Some time-traveling incarnation of Ma Rainey possessed by Brian Eno,
serving the cooked and the raw, together, straight up—
that’s the guiding spirit of the Sh*tty Barn.
Here’s what we got going in Spring Green, Wisconsin right now: the nights are colder, the leaves are changing, a lot of the architects are heading to Arizona next week, but there are 10 days left of up-the-hill shows at APT, three and half more weeks at the Touchstone, and a full month of Sh*tty Barn sessions left to go. I can still pretend it’s summer, at least for a while.
Bessie Smith sang, “I hate to see that evening sun go down” in “St. Louis Blues.” I would sing, “I hate to see the Autumn Equinox.” Dark and getting darker, that’s where we are, so I rely on these local portkeys to take me somewhere else–somewhere midterms and winter aren’t on the way.
I can’t tell you how special the Sh*tty Barn is to me. Nowhere else did it make sense to perform something that I didn’t even know what to call. Not a poetry reading. Not a verse play. So what was it, in the end?
A special night, or, as one of my students told me today, “It was dope.” One terrific director, David Daniel, took a big schmear of narrative poems and shaped them into a narrative that worked on stage.
Three terrific actors–how lucky am I? Terrific venue, grants from the Spring Green Area Arts Coalition and the Sauk County Good Idea Grants program, all benefits of this wonderful place. The poet Honor Moore said Spring Green seemed to have some kind of special vortex going on–or maybe I said that and she agreed–in any case, this is a special place, with special people here for a good long while, or just a brief passing through. (You can see David, Sarah, and Nate a few more times yet this season at APT.)
Here’s Sarah Day, as Elizabeth, a character I wrote with her in mind–she’s reading from a book of poems called Speakeasy Love Hard:
Here’s Ashleigh LaThrop as May, who is certainly the guiding spirit of Speakeasy Love Hard, but I think May’s also secretly the poet of it all:
Here’s Nate Burger, just absolutely nailing a poem after the intermission. It’s called “Mobius Strip of a Man.” Did I mention he nailed it? He just nailed it.
Also on the list of my luckiness–being married to a man who can take such fantastic pictures.

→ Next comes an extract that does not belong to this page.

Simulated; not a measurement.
{"formula": "NaYCoCl6", "space_group": "P-31c", "property": "effective masses", "method": {"name": "r²SCAN+U+rVV10 without spin–orbit coupling or phonons, as the bare bands' conductivity masses, averaged over each edge's carriers at 300 K", "program": "The DFT code and BoltzTraP2 26.3.1"}, "notes": ["A carrier's mass is the harmonic mean over directions.", "The distance to the next band is the least at one k-point, among the states within 0.1 eV of the edge.", "The moments are held in their order, which a real crystal may have lost at 300 K. Another order, even of nearly the same energy, can halve or double a heavy mass.", "Values are capped at 50 mₑ. A heavier mass is only rough, and the interpolation's noise can make it far too light.", "These masses can depend strongly on the U, and with the same U two codes differed by a quarter in one of our tests. Real carriers in such a crystal may hop as small polarons, which are left out.", "The remaining notes are on the crystal's structure and ground state.", "In our tests on five chlorides and bromides, the gap in r²SCAN with a U was up to 1.5 eV too narrow.", "r²SCAN+U+rVV10 can choose the wrong magnetic order, or give one to a crystal that really has none."], "caution": "Some of these results are doubtful; see the notes after them.", "values": {"electron_mass_mₑ": "over 50", "electron_masses_by_direction_mₑ": {"in the ab plane": "over 50", "along c": "over 50"}, "electron_density_of_states_mass_mₑ": 23, "effective_density_of_conduction_states_at_300_K_per_cm3": 2.7e+21, "conduction_bottom_at": "K", "distance_to_the_next_conduction_band_of_its_spin_eV": 0.71, "hole_mass_mₑ": 18, "hole_masses_by_direction_mₑ": {"in the ab plane": 14, "along c": 35}, "hole_density_of_states_mass_mₑ": 18, "effective_density_of_valence_states_at_300_K_per_cm3": 1.9e+21, "valence_top_at": "M", "distance_to_the_next_valence_band_of_its_spin_eV": 0.0}, "structure": {"cell": {"a": 6.522, "c": 11.986}, "sites": [["Na", "2b", 0, 0, 0], ["Y", "2c", "1/3", "2/3", 0.25], ["Co", "2d", "2/3", "1/3", 0.25], ["Cl", "12i", 0.0206, 0.3626, 0.6315]], "relaxed_in": "r²SCAN+U+rVV10 (U = 2.3 eV on Co)", "starting_structure": "a calculated one from the Alexandria database"}, "ground_state": {"method": "r²SCAN+U+rVV10", "program": "dft", "energy_above_hull_meV_per_atom": 14, "magnetic_order": "antiferromagnetic", "kind_of_order_is_decided_in_this_method": false}, "notes_on_the_results": {"notes": ["Electrons, whose edge lies at K: 160 mₑ in the ab plane and 2600 along c, with a harmonic mean of 230. Their density-of-states mass, with all bands and valleys, is 22.7 mₑ. At the edge's own wavevector, the next band of its spin lies 0.73 eV higher. Among the states within 0.1 eV of the edge, that vertical distance falls to about 0.71 eV.", "The valence band comes within 0.02 eV of its top at K too.", "The remaining notes are on the crystal's structure and ground state.", "The magnetic order is undecided, since the lowest states are too close to rank with confidence."], "on_the_method": {"known_error": "We have no test on magnets or on bands as narrow as its electrons' and holes', whose masses depend strongly on the functional and the U, and whose real carriers often hop as small polarons."}}, "run_times": {"this_property": ["r²SCAN+U+rVV10 single point with band energies, 5 runs (18 atoms, 144 k-points, spin-polarised): from 20 s (bands at 2 k-points) to 2.6 min (bands at 320 k-points) on 16 vCPUs (Intel Xeon), summing to 7.1 min.", "BoltzTraP2, band interpolation and Boltzmann transport (18 atoms, 20 bands, 98 irreducible k-points): 7 s on 4 vCPUs (Intel Xeon).", "Together these used 1.9 vCPU-hours."]}}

After they’d finished Speakeasy Love Hard, Sarah asked if it was all right. “You’re scowling,” she said. I hope I conveyed sufficiently how wonderful it was (IT WAS WONDERFUL), that the look on my face is how I look when my mind is blown. Do playwrights ever get used to hearing their words come out of the mouths of amazing actors?
I feel as though a nuclear reaction has gone off in Gashouse Love, the play that needed Speakeasy Love Hard. No wonder the look on my face was intense, and not just blissed out (though I was feeling the bliss just as much). I have a lot of processing to do.
Will I be lucky enough to work more with these people in this place?
So grateful to the universe that it happened this one time. It was dope.